Denoising AutoEncoder - Documentation

A PyTorch implementation of a Denoising Autoencoder (DAE) for single-channel speech enhancement, following the approach of Lu et al. (2013) and with architecture choices informed by Nossier et al. (2020).

The model learns a direct mapping from noisy spectral features to clean spectral features. At inference time only the noisy side is available: the encoder compresses it into a bottleneck, and the decoder reconstructs a clean estimate from that bottleneck.

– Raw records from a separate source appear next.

Within rev-vdW-DF2, the dissociation of adsorbed SiSiSi into adsorbed Si₂ and Si on Ru(101̄5) (remark: not checked against measurements; an adsorbate's atoms are at most weakly bonded to each other) is found to have a reaction energy with each species adsorbed separately of -0.20 eV.
Within optB88-vdW//r2SCAN+rVV10, the reaction SiMe3(NHSiMe3) → hmds* + H* (by N-H scission; SiMe3(NHSiMe3) = hexamethyldisilazane) on bare Mo(110) (1.12 nm² cell) (remark: not checked against measurements) is found to have a ΔE_r for forming the adsorbed products from the non-interacting reactants of -1.33 eV.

When Ge2BiSbTe5(010) surface (Cm) (6.2 Å thick film) is calculated with DFT-PBE, the E_surf is 0.1 J/m^2.

We ran DFT (LDA) on ordered In0.5Ga0.5As0.5Sb0.5(100) surface (Pmm2) (15.3 Å thick film) (remark: doubtful: it includes the strain energy of another functional's geometry) and found that its E_surf is 0.5 J/m^2.

When TiMoC2(11-20) surface (R-3m) (4.5 Å thick film) is calculated with DFT (LDA) (remark: doubtful: it includes the strain energy of another functional's geometry), the E_surf is 3.5 J/m^2.

We ran EAM (force field) on the (11-20) surface of CoFe (P-6m2) (6.1 Å film) and found that its E_surf is 2.0 J/m^2.

We ran SevenNet-l3i5 (machine-learned potential) on HfSnO4(010) surface (Pnc2) (7.3 Å thick film) and found that its E_surf is 1.7 J/m^2.

We ran DFT-PBE on rock-salt LaSb(001) surface (16.1 Å thick film) and found that its E_surf is 0.5 J/m^2.

We ran DFT (LDA) on Pd5Cu2(100) surface (C2/m) (16.4 Å thick film) and found that its E_surf is 2.2 J/m^2.

When body-centered cubic Nb(001) surface (6.6 Å thick film) is calculated with SevenNet-0 (machine-learned potential), the E_surf is 2.6 J/m^2. In the lab, Nb (Im-3m) shows a mean surface energy of 2.1 J/m² (high temperature, near melting point).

Noisy speech frame                    Clean speech estimate
        │                                      ▲
        ▼                                      │
 ┌─────────────┐    bottleneck z    ┌──────────────┐
 │   Encoder   │ ─────────────────► │    Decoder   │
 └─────────────┘                    └──────────────┘

References

  • Lu, X., Tsao, Y., Matsuda, S., & Hori, C. (2013). Speech Enhancement Based on Deep Denoising Autoencoder. INTERSPEECH 2013.

  • Nossier, Soha A., et al. An experimental analysis of deep learning architectures for supervised speech enhancement. _Electronics 10.1_ (2020): 17.

  • Thiemann, Joachim, Nobutaka Ito, and Emmanuel Vincent. The diverse environments multi-channel acoustic noise database (demand): A database of multichannel environmental noise recordings. _Proceedings of Meetings on Acoustics. Vol. 19. No. 1. Acoustical Society of America_, 2013.